SAN DIEGO — The mystery surrounding a Toyota Prius whose driver reported a stuck accelerator deepened Sunday as the motorist’s attorney dismissed a congressional memo that questions his client’s version of events.

The memo said technicians with the National Highway Traffic Safety Administration and Toyota could not duplicate the sudden, unintended acceleration that James Sikes said he experienced March 8 when he reached 94 mph on a California freeway. Investigators tried during a two-hour test drive Thursday.

The memo was based on a congressional staffer’s observations of a two-day inspection last week at a dealership in suburban San Diego. A Toyota official who was at the inspection explained that an electric motor would “completely seize” if a system to shut off the gas when the brake is pressed fails, and there was no evidence to support that happened, according to the memo.

“In this case, knowing that we are able to push the car around the shop, it does not appear to be feasibly possible, both electronically and mechanically that his gas pedal was stuck to the floor and he was slamming on the brake at the same time,” according to the report for the House Committee on Oversight and Government Reform.

Kurt Bardella, a spokesman for the committee’s top Republican, Darrell Issa of California, said Sunday that the findings “certainly raise new questions surrounding the veracity of the sequence of events” reported by Sikes.

▶ **REQUIRED ACTIONS**:
1 > According to the article on the Toyota Prius, what speed did James Sikes reach on the California freeway?
2 > Check each statement against the article on the Toyota Prius; reply yes if it agrees and no if it does not, and quote the deciding words exactly. (a) The motorist's attorney accepted the congressional memo. (b) The test drive on Thursday lasted two hours. (c) Kurt Bardella is a spokesman for Darrell Issa.

▶ **SOURCE INFORMATION**:
First-principles data

tetragonal Cu4TlS3 in P4/mmm, neutral interstitial copper (Cu_i), 32-atom supercell by OFR2 -> average DOS within approximately ±0.4 eV of the Fermi level 0.434 states/eV per atom
tetragonal FePd3 in I4/mmm, neutral antisite palladium on the iron sublattice (Pd_Fe), 32-atom supercell by DFT-r2SCAN -> average DOS within approximately ±0.4 eV of the Fermi level 0.731 states/eV per atom, spin polarization near the Fermi level -38.28 %, net spin magnetization integrated over the cell 30.73 μ_B, highest spin moment of any atom 3.480 μ_B
Pt2Si in P31m, Fe substituting for Si (9-fold site), 1 in 9 by DFT-HSE06 -> average DOS within approximately ±0.4 eV of the Fermi level 0.197 states/eV per atom, spin polarization near the Fermi level 6.29 %, net spin magnetization integrated over the cell 4.555 μ_B, highest spin moment of any atom 3.787 μ_B
orthorhombic Ba2AuCu in Amm2, neutral vacancy on the barium sublattice (V_Ba) (6-fold site), 24-atom supercell by DFT-HSE06 -> average DOS within approximately ±0.4 eV of the Fermi level 0.585 states/eV per atom
MgIrPtZn in F-43m by DFT-HSE06 -> average DOS within approximately ±0.4 eV of the Fermi level 0.232 states/eV per atom
monoclinic BaSrIr2Rh4In8 in P2/m by DFT-HSE06 -> average DOS within approximately ±0.4 eV of the Fermi level 0.401 states/eV per atom, E_mix (ref. BaIrRh2In4 and SrIrRh2In4, both R-3m) 0.788 meV/atom
triclinic Mg9LaGa3 in P-1, lead atom occupying a magnesium lattice site (Pb_Mg) (12-fold site), 1 out of 18 by DFT-PBEsol -> average DOS within approximately ±0.4 eV of the Fermi level 0.423 states/eV per atom
tetragonal MgLa2Ni4Ge3 in P-4m2, neutral antisite nickel on the lanthanum sublattice (Ni_La), 30-atom supercell by DFT-PBEsol -> average DOS within approximately ±0.4 eV of the Fermi level 0.694 states/eV per atom
Cu3PS4 in P-43m, neutral S-on-Cu antisite, 32-atom cell by r2SCAN+rVV10 -> average DOS within approximately ±0.4 eV of the Fermi level 0.302 states/eV per atom
orthorhombic CrPdAs in Pnma by r2SCAN+SOC -> average DOS within approximately ±0.4 eV of the Fermi level 0.346 states/eV per atom, highest spin moment of any atom 3.517 μ_B, largest orbital moment magnitude on any atom 0.014 μ_B
Zr3O in R-3c, Bi substituting for Zr, 1 in 24 by N12 -> average DOS within approximately ±0.4 eV of the Fermi level 0.700 states/eV per atom
tetragonal Y2IrIn in P4/mmm, neutral vacancy on the iridium sublattice (V_Ir), 32-atom supercell by DFT-r2SCAN -> average DOS within approximately ±0.4 eV of the Fermi level 0.504 states/eV per atom
BaCu2O3 in Cmmm, neutral Cu interstitial, 36-atom cell by HISS -> average DOS within approximately ±0.4 eV of the Fermi level 0.236 states/eV per atom
rhombohedral Zr2PS2 in R-3m, chlorine atom occupying a sulfur lattice site (Cl_S), 1 out of 14 by rev-vdW-DF2 -> average DOS within approximately ±0.4 eV of the Fermi level 0.341 states/eV per atom
CaZn2GaAl in I-4m2, Mg substituting for Zn, 1 in 10 by DFT-HSE06 -> average DOS within approximately ±0.4 eV of the Fermi level 0.303 states/eV per atom
cubic Y3GaO in Pm-3m, neutral antisite gallium on the yttrium sublattice (Ga_Y), 40-atom supercell by DFT-r2SCAN -> average DOS within approximately ±0.4 eV of the Fermi level 0.564 states/eV per atom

Calculated properties

- glassy InGaZnO<sub>4</sub>, reaction In-O + H2O → In-OH + H-O of one molecule with one In-O bond, at one 2.1 Å bond picked for a low product, with the attacked In bonded to 5 O, and the leaving O to 2 In and 2 Zn at angles of 101°, 119° and 128° to the bond, before the molecule comes: r2SCAN+rVV10 (remark: a learned potential made the glass) q<sub>Bader</sub>(attacked In) 1.92 e, Bader charge on the leaving O atom -1.25 e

▶ **RESPONSE LIST**:
1 > 94 mph

2 >
(a) No: "the motorist’s attorney dismissed a congressional memo"
(b) Yes: "Investigators tried during a two-hour test drive Thursday."
(c) Yes: "Kurt Bardella, a spokesman for the committee’s top Republican, Darrell Issa of California"